------ Selected passage ------

Sunday, May 09, 2010

Lawmakers surpised at TX inmates receiving email

Federal inmates already had email privileges, but apparently the Texas Legislature didn't realize they'd authorized the same thing, reports Mike Ward at the Statesman ("Inmates get email? Lawmakers want details," May 8):

Surprised by a revelation that Texas convicts can receive e-mails in state prisons, legislative leaders said Friday that they plan to investigate how the multimillion-dollar, no-bid deal came about and without any public debate.

And lawmakers and prison investigators said they have security concerns because e-mails can be sent from anonymous users with little trace of their true source.

Prison officials defended the e-mail system, saying the contract was handled properly and the system has operated without problems or security issues.

Even so, House leaders said they are researching to determine whether the e-mail system is allowed by a 2007 state law that permitted pay phones in Texas' 112 prisons.

Only incoming e-mails to convicts are allowed. In February alone, 111,000 e-mails were sent into state prisons, officials said.

Legislators said they first learned of the system in an American-Statesman report Thursday about an investigation of a prison smuggling ring, in which authorities had intercepted incoming e-mails as part of their ongoing case.

"This e-mail system may have tremendous benefits, but I have a lot of questions," said House Corrections Committee Chairman Jim McReynolds, D-Lufkin. "My committee is looking into this — how the contract came about, who signed it, what the rationale was behind it, whether the safeguards are appropriate, why the Legislature was kept out of the loop on this.

The security benefits are enormous from providing inmates secure avenues for legitimate communications and monitoring illicit contacts. As evidence of that effectiveness, the fact that inmates may receive email came to light after saved incoming messages helped break up a prison contraband smuggling gang. Before the new system was installed, those communications might take place through smuggled notes or illegal cell phones.

Communications, like contraband, can always enter and exit prisons through illegitimate means. So providing a venue for legitimate communication gives prison operators more tools to encourage positive interaction with family members, attorneys, etc., in the outside world and discourage or punish those violating the rules. Legislators are right to look closely at the agreement if they weren't aware of it. But when they do, I suspect they'll discover that - for the exact same reasons it was wise to install the new phone system - it makes sense to allow limited, monitored inmate email and would be a disservice to discontinue it.


sunray's wench said...

I would be hugely disappointed if the email service was suspended or discontinued. However, if it really wasn't part of the agreed deal, then it needs to be looked at properly.

What concerns me more is the fees that Jpay charge to use the service. I wonder if readers are aware that just because the cost of a pre-paid phone call using the TDCJ phone service is 24c per minute, the fees that Jpay charge to add money to the inmates' phone account is $8. So to put $10 on the phone account, you would actually have to have $18, and the cost rises incrementally depending on the amount you wish to deposit.

------

• _Work to complete_:
Using the text on email for Texas inmates, explain in one to three sentences why lawmakers and prison investigators said they have security concerns.

------ Data ------

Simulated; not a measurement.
{"formula": "MgBeTe2", "space_group": "I-42d", "property": "surface energy and band edges", "of": {"face": "(1 0 2)", "termination": "Te, with Mg2Be2Te2 at 0.19 Å beneath it as cut"}, "method": {"name": "r²SCAN+rVV10 on a slab, with HSE06 for the band edges that are marked so", "program": "dft", "known_error": "In our tests on ten faces, ionisation energies were on average 0.4 eV off in HSE06 and 0.8 in r²SCAN, and up to 1.1 and 1.7 too low (MgO), and seven faces' affinities 0.3 and 0.4 eV off on average, and up to 0.9 and 1.2; the surface energy is untested."}, "notes": ["The cut breaks 3.9 Be–Te (2.46 Å) and 3.9 Mg–Te (2.78 Å) bonds per nm², for the two new faces together.", "The slab is bare and stoichiometric. A learned potential (PET-OMat) chose its cut and starting positions, from which r²SCAN+rVV10 relaxed it, with its middle held. A reconstruction may have been missed.", "The remaining notes are on the crystal's structure and ground state.", "The gap in r²SCAN+rVV10 is typically 20 to 30% too narrow, by our tests.", "With spin–orbit coupling a gap in r²SCAN+rVV10 is usually too narrow, so it needn't be nearer the real one than the gap without."], "values": {"surface_energy_J_per_m2": 0.49, "ionisation_energy_eV": 5.75, "electron_affinity_eV": 3.28, "ionisation_energy_hse06_eV": 5.97, "electron_affinity_hse06_eV": 3.11, "gap_at_face_eV": 2.47, "tensile_surface_stress_averaged_over_directions_N_per_m": 0.2, "outer_atoms_move_out_from_slab_middle_A": {"Te": 0.14}}, "structure": {"cell": {"a": 6.129, "c": 11.684}, "sites": [["Mg", "4a", 0, 0, 0], ["Be", "4b", 0, 0, 0.5], ["Te", "8d", 0.294, 0.25, 0.125]], "relaxed_in": "r²SCAN+rVV10", "starting_structure": "a calculated one, made by putting other elements into a structure from the Materials Project or the Crystallography Open Database and relaxing it with the learned potential PET-OMat", "slab": {"atoms": 64, "thickness_A": 16.9, "surface_cell": {"a": 6.13, "b": 16.93, "gamma": 90.0}}}, "ground_state": {"method": "r²SCAN+rVV10", "program": "dft", "energy_above_hull_meV_per_atom": 38, "magnetic_order": "none"}, "notes_on_the_results": {"notes": ["The values leave out spin–orbit coupling, which takes the crystal's gap from 2.47 to 2.21 eV, and can move both band edges."]}, "run_times": {"this_property": ["The learned potential PET-OMat, first guess at the structure, which DFT may not use (8 atoms): 8 s on 4 vCPUs (Intel Xeon).", "The learned potential PET-OMat, screening and relaxations of candidate slabs, 3 runs (at most 128 atoms): from 31 s (1 face) to 4.5 min (13 faces) on 16 vCPUs, summing to 6.2 min.", "r²SCAN+rVV10 relaxation in a fixed cell, 2 runs (cell with vacuum): 48 s (24 atoms, 9 k-points, 5 steps) and 51 s (40 atoms, 3 k-points, 4 steps) on 4 vCPUs.", "r²SCAN+rVV10 single point, 3 runs: from 8 s (8 atoms, 54 k-points) to 68 s (24 atoms, 9 k-points, cell with vacuum) on 4 vCPUs, summing to 95 s.", "r²SCAN+rVV10 single point (40 atoms, 8 k-points, cell with vacuum): 32 s on 16 vCPUs (AMD EPYC).", "r²SCAN+rVV10 relaxation in a fixed cell, 8 runs (cell with vacuum): from 28 s (40 atoms, 9 k-points, 5 steps) to 2.5 min (64 atoms, 6 k-points, 7 steps) on 16 vCPUs, summing to 10 min.", "r²SCAN+rVV10 single point, 14 runs: from 10 s (48 atoms, 2 k-points, cell with vacuum) to 5.8 min (64 atoms, 45 k-points, cell with vacuum) on 16 vCPUs, summing to 16 min.", "r²SCAN+rVV10 single point, 5 runs: from 19 s (16 atoms, 30 k-points) to 62 s (48 atoms, 2 k-points, cell with vacuum) on 4 vCPUs (Intel Xeon), summing to 3.0 min.", "r²SCAN+rVV10 single point with band energies, 5 runs (cell with vacuum): from 2.2 min (40 atoms, 9 k-points, bands at 20 k-points) to 4.4 min (64 atoms, 8 k-points, bands at 14 k-points) on 16 vCPUs (Intel Xeon), summing to 15 min.", "r²SCAN+rVV10 single point with band energies, 2 runs (8 atoms, bands at 1 k-point): 10 s (32 k-points) and 12 s (75 k-points) on 4 vCPUs (Intel Xeon).", "HSE06 single point with band energies (8 atoms, 75 k-points, bands at 2 k-points): 27 s on 16 vCPUs (Intel Xeon).", "HSE06 single point, 5 runs (cell with vacuum): from 32 s (24 atoms, 4 k-points) to 2.5 min (48 atoms, 4 k-points) on 16 vCPUs, summing to 6.0 min.", "Together these used 15 vCPU-hours.", "These runs were for 5 cuts of its faces together."]}}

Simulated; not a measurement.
{"formula": "CaMgPt2Ga4", "space_group": "Amm2", "property": "relaxed structure and formation energy", "method": {"name": "r²SCAN", "program": "our DFT code", "known_error": "On alloys and other crystals with few anions or none in our tests, it missed measured formation enthalpies by 0.05 eV per atom and volumes by 1.5% on average. Its competing phases and elements may have used any of our builds. Put on one zero, their energies agreed within 0.13 meV per atom in nine of ten, but about one magnetic run in fifty ended in another state."}, "notes": ["A learned potential took the relaxation's first steps, and DFT finished it. No distortion of lower symmetry was looked for, except any that an order of spins or orbitals brings, so the crystal may be unstable against one.", "The values with spin–orbit coupling rest on a further run, with no atom moved. All the others leave it out. In our tests on six compounds, our DFT code and VASP differed by 0.01 eV per atom on average in the coupling's effect on the formation energy.", "The hull is built from a list of measured and predicted phases of these elements, in the same method. Most of those were relaxed by a learned potential and then loosely by DFT, which in a few left the potential's cell as it was.", "In our tests the cohesive energies of 22 transition metals missed by 0.4 eV per atom on average, and a compound carries its elements' errors in proportion.", "The states at the Fermi level are averaged over about 0.1 eV.", "A label such as Pt1 counts that element's sites, in the structure's order.", "The formation energy is relative to fcc Ca, hcp Mg, fcc Pt and α-Ga.", "Our list of phases has no other structure of this formula, so none was compared."], "values": {"formation_energy_eV_per_atom": -0.732, "energy_above_hull_meV_per_atom": 30, "cohesive_energy_eV_per_atom": 4.05, "band_gap_eV": 0.0, "states_at_fermi_level_per_eV_per_atom": 0.32, "unenhanced_sommerfeld_coefficient_mJ_per_K2_per_mol_of_atoms": 0.76, "density_g_per_cm3": 8.5, "volume_Å3_per_atom": 17.91, "magnetic_order": "none", "formation_energy_with_spin_orbit_eV_per_atom": -0.72, "band_gap_with_spin_orbit_eV": 0.0, "states_at_fermi_level_with_spin_orbit_per_eV_per_atom": 0.32, "dimensions_of_bonding": 3, "is_polar": true, "nearest_neighbours_Å": {"Pt–Ga": 2.57, "Mg–Pt": 2.76, "Ca–Pt": 2.77}, "neighbours": {"Ca": "3 Pt (1 at 2.77 and 2 at 2.95 Å) and 10 Ga (4 at 3.08, 2 at 3.15 and 4 at 3.26 Å)", "Mg": "3 Pt (1 at 2.76 and 2 at 2.96 Å) and 10 Ga (4 at 3.01, 2 at 3.07 and 4 at 3.26 Å)", "Pt1": "6 Ga (2 at 2.60 and 4 at 2.65 Å) and 3 Ca (1 at 2.77 and 2 at 2.95 Å)", "Pt2": "6 Ga (2 at 2.57 and 4 at 2.59 Å) and 3 Mg (1 at 2.76 and 2 at 2.96 Å)", "Ga1": "3 Pt (1 at 2.57 and 2 at 2.65 Å), 4 Ga (1 at 2.78, 1 at 2.88 and 2 at 3.10 Å), 2 Mg at 3.01 Å and 3 Ca (1 at 3.15 and 2 at 3.26 Å)", "Ga2": "3 Pt (2 at 2.59 and 1 at 2.60 Å), 4 Ga (1 at 2.72, 1 at 2.78 and 2 at 3.10 Å), 3 Mg (1 at 3.07 and 2 at 3.26 Å) and 2 Ca at 3.08 Å"}, "shortest_distances_of_other_pairs_Å": {"Ca–Mg": 3.81}, "lowest_mixture_of_other_formulas": [{"formula": "CaPtGa3", "space_group": "Cmcm", "share_of_atoms": 0.625, "formation_energy_eV_per_atom": -0.751, "structure_is_by_analogy": true}, {"formula": "MgPtGa", "space_group": "Pnma", "share_of_atoms": 0.375, "formation_energy_eV_per_atom": -0.782, "structure_is_by_analogy": true}], "energy_above_that_mixture_meV_per_atom": 30}, "structure": {"cell": {"a": 7.049, "b": 4.194, "c": 9.691}, "sites": [["Ca", "2a", 0, 0, 0], ["Mg", "2b", 0.5, 0, 0.1503], ["Pt", "2a", 0, 0, 0.2858], ["Pt", "2b", 0.5, 0, 0.866], ["Ga", "4c", 0.2043, 0, 0.7108], ["Ga", "4c", 0.3068, 0, 0.4342]], "relaxed_in": "r²SCAN", "before_relaxation": {"source": "a calculated one from the Open Quantum Materials Database", "space_group": "Amm2", "cell": {"a": 7.017, "b": 4.25, "c": 9.777}, "sites": [["Ca", "2a", 0, 0, 0], ["Mg", "2b", 0.5, 0, 0.1553], ["Pt", "2a", 0, 0, 0.2865], ["Pt", "2b", 0.5, 0, 0.8706], ["Ga", "4c", 0.2044, 0, 0.7104], ["Ga", "4c", 0.3059, 0, 0.4396]]}}, "notes_on_the_results": {"notes": ["No lower state came from starting with parallel or opposed spins."]}, "run_times": {"relaxation_and_ground_state": ["The learned potential PET-MAD, first guess at the structure, which DFT may not use (8 atoms): 9 s on 4 vCPUs (AMD EPYC).", "Our DFT code, r²SCAN single point, 7 runs (8 atoms): from 12 s (240 k-points, light settings) to 31 s (600 k-points) on 4 vCPUs (AMD EPYC), summing to 2.1 min.", "Our DFT code, r²SCAN single point, 4 runs (16 atoms, spin-polarised, light settings): from 10 s (120 k-points) to 18 s (150 k-points) on 16 vCPUs (AMD EPYC), summing to 56 s.", "Our DFT code, r²SCAN relaxation, 2 runs (8 atoms): 11 s (300 k-points, 5 steps) and 15 s (600 k-points, 4 steps) on 16 vCPUs (AMD EPYC).", "Our DFT code, r²SCAN single point with band energies (8 atoms, 288 k-points, bands at 286 k-points): 17 s on 16 vCPUs (AMD EPYC).", "Our DFT code, r²SCAN single point with density of states (8 atoms, 144 k-points, 1,152-point k-mesh for the density of states): 33 s on 4 vCPUs (AMD EPYC).", "Our DFT code, r²SCAN+SOC single point with density of states (8 atoms, 144 k-points, 1,152-point k-mesh for the density of states): 29 s on 16 vCPUs (AMD EPYC).", "Together these used 45 vCPU-minutes."]}}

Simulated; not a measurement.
{"formula": "Fe21O23", "space_group": "P1", "property": "vacancy", "of": {"defect": "O vacancy", "charge": 0}, "method": {"name": "r²SCAN+U (U = 2.5 eV on Fe) supercell, relaxed in a fixed cell", "program": "dft", "known_error": ""}, "notes": ["Only the neutral defect was calculated, though in a crystal with a gap a charged one may cost less.", "An element's sites are numbered in the order in which the structure lists them.", "The remaining notes are on the crystal's structure and ground state.", "In our tests on oxides, the gap in r²SCAN with a U missed measured ones by 0.5 eV on average, and was about as often too wide as too narrow.", "r²SCAN+U can choose the wrong magnetic order, or give one to a crystal that really has none."], "caution": "The crystal's structure or ground state is in some doubt; see the notes after the results.", "values": {"formation_energy_with_its_atom_put_in_its_element_eV": null, "element_as": null, "change_of_net_moment_muB": null}, "structure": {"cell": {"a": 6.864, "b": 8.032, "c": 9.658, "alpha": 82.28, "beta": 73.12, "gamma": 64.49}, "sites": [["Fe", "1a", 0, 0, 0], ["Fe", "1a", 0.0155, 0.4384, 0.3542], ["Fe", "1a", 0.0649, 0.8788, 0.7088], ["Fe", "1a", 0.1023, 0.313, 0.0538], ["Fe", "1a", 0.1659, 0.7366, 0.4001], ["Fe", "1a", 0.2531, 0.614, 0.0988], ["Fe", "1a", 0.2871, 0.0572, 0.4436], ["Fe", "1a", 0.3349, 0.4763, 0.7893], ["Fe", "1a", 0.3858, 0.9031, 0.1414], ["Fe", "1a", 0.4134, 0.3567, 0.4825], ["Fe", "1a", 0.4573, 0.8024, 0.8232], ["Fe", "1a", 0.5124, 0.2205, 0.1805], ["Fe", "1a", 0.5509, 0.6487, 0.521], ["Fe", "1a", 0.5763, 0.0978, 0.8763], ["Fe", "1a", 0.6688, 0.9648, 0.578], ["Fe", "1a", 0.7313, 0.3953, 0.9245], ["Fe", "1a", 0.7691, 0.8174, 0.2716], ["Fe", "1a", 0.8183, 0.2624, 0.6243], ["Fe", "1a", 0.8396, 0.7085, 0.9725], ["Fe", "1a", 0.8886, 0.1375, 0.3132], ["Fe", "1a", 0.9445, 0.5591, 0.6688], ["O", "1a", 0.0172, 0.4527, 0.8796], ["O", "1a", 0.085, 0.8549, 0.2008], ["O", "1a", 0.1092, 0.2974, 0.5459], ["O", "1a", 0.1572, 0.7469, 0.9077], ["O", "1a", 0.2003, 0.1783, 0.2454], ["O", "1a", 0.2334, 0.6046, 0.6063], ["O", "1a", 0.2999, 0.0546, 0.9607], ["O", "1a", 0.3192, 0.4707, 0.289], ["O", "1a", 0.3741, 0.8965, 0.6298], ["O", "1a", 0.3991, 0.3654, 0.9892], ["O", "1a", 0.4297, 0.8124, 0.343], ["O", "1a", 0.5364, 0.2215, 0.6631], ["O", "1a", 0.5328, 0.6556, 0.0098], ["O", "1a", 0.5761, 0.0904, 0.3814], ["O", "1a", 0.6566, 0.5164, 0.7178], ["O", "1a", 0.6848, 0.9564, 0.0852], ["O", "1a", 0.7312, 0.3934, 0.4371], ["O", "1a", 0.775, 0.8331, 0.7667], ["O", "1a", 0.8426, 0.2391, 0.1129], ["O", "1a", 0.8566, 0.7159, 0.4622], ["O", "1a", 0.8591, 0.146, 0.8178], ["O", "1a", 0.9768, 0.5602, 0.1512], ["O", "1a", 0.9888, 0.02, 0.5041]], "relaxed_in": "r²SCAN+U (U = 2.5 eV on Fe)", "starting_structure": "a calculated one from the Materials Project"}, "ground_state": {"method": "r²SCAN+U", "program": "dft", "energy_above_hull_meV_per_atom": 42, "magnetic_order": "antiferromagnetic"}, "notes_on_the_results": {"notes": ["Its energy isn't settled. It changes how the orbitals are filled over 5.1 Å away, so the supercell has left the crystal's state. In a supercell of 264 atoms that repeats every 12.6 Å, the calculation gave 3.88 eV for the vacancy on O10, against O₂'s fitted energy. A lone vacancy's energy in this crystal may be very different, so nothing here counts as a value. A learned potential (PET-OMat) finds the crystal itself ready to distort, which may be its own error, so DFT started from the undistorted crystal. Other minima weren't looked for, and one may be lower.", "The remaining notes are on the crystal's structure and ground state.", "The lowest calculated mixture of competing phases rests on the fitted energy of Fe, with which that metal's compounds are usually off by 0.1 eV for each of its atoms, and seldom by over 0.3. Alloys and other metal-rich compounds of Fe are left out in r²SCAN+U, and one of them might lower the mixture."]}, "run_times": {"this_property": ["Choice of a supercell: 2 s on 16 vCPUs (AMD EPYC).", "The learned potential PET-OMat, relaxations of a supercell with a vacancy (263 atoms, 23 defect positions): 6.8 min on 16 vCPUs (AMD EPYC).", "The DFT code, 5 runs: 38 to 96 s each on one H100 GPU, summing to 5.6 min.", "The DFT code, 8 runs: 16 to 70 min each on 32 vCPUs, summing to 4.4 h.", "r²SCAN+U relaxation in a fixed cell, 5 runs (263 atoms, 4 k-points, spin-polarised): from 83 s (11 steps) to 2.2 min (24 steps) on one H100 GPU, summing to 8.5 min.", "r²SCAN+U relaxation in a fixed cell, 4 runs (4 k-points, spin-polarised): from 38 min (264 atoms, 10 steps) to 67 min (263 atoms, 15 steps) on 16 vCPUs (AMD EPYC), summing to 3.7 h.", "r²SCAN+U relaxation in a fixed cell, 2 runs (263 atoms, 4 k-points, spin-polarised): 51 min (26 steps) and 2.3 h (23 steps) on 32 vCPUs.", "r²SCAN+U single point (88 atoms, 12 k-points, spin-polarised): 4.2 min on 4 vCPUs (Intel Xeon 6975P-C).", "r²SCAN+U single point (88 atoms, 24 k-points, spin-polarised): 3.4 min on 16 vCPUs (AMD EPYC).", "r²SCAN+U relaxation in a fixed cell, 21 runs (263 atoms, 4 k-points, spin-polarised): from 37 s (7 steps) to 2.9 min (25 steps) on one H100 GPU, summing to 33 min.", "r²SCAN+U relaxation in a fixed cell, 28 runs (263 atoms, 4 k-points, spin-polarised): from 12 min (6 steps) to 80 min (21 steps) on 32 vCPUs, summing to 20 h.", "The DFT code: 2.1 min on one H100 GPU.", "The DFT code: 67 min on 32 vCPUs (AMD EPYC).", "r²SCAN+U single point, 3 runs (8 k-points, spin-polarised): from 21 s (263 atoms) to 1.8 min (264 atoms) on one H100 GPU, summing to 2.5 min.", "r²SCAN+U single point, 3 runs (263 atoms, 8 k-points, spin-polarised): 12 to 15 min each on 16 vCPUs (AMD EPYC), summing to 41 min.", "Together these used 981 vCPU-hours and 52 min of an H100.", "Its runs, timed or not, include those on the perfect crystal, but not any shared ones behind its element's energy."]}}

------

• _Result_:
Lawmakers and prison investigators said they have security concerns because e-mails can be sent from anonymous users, with little trace of their true source.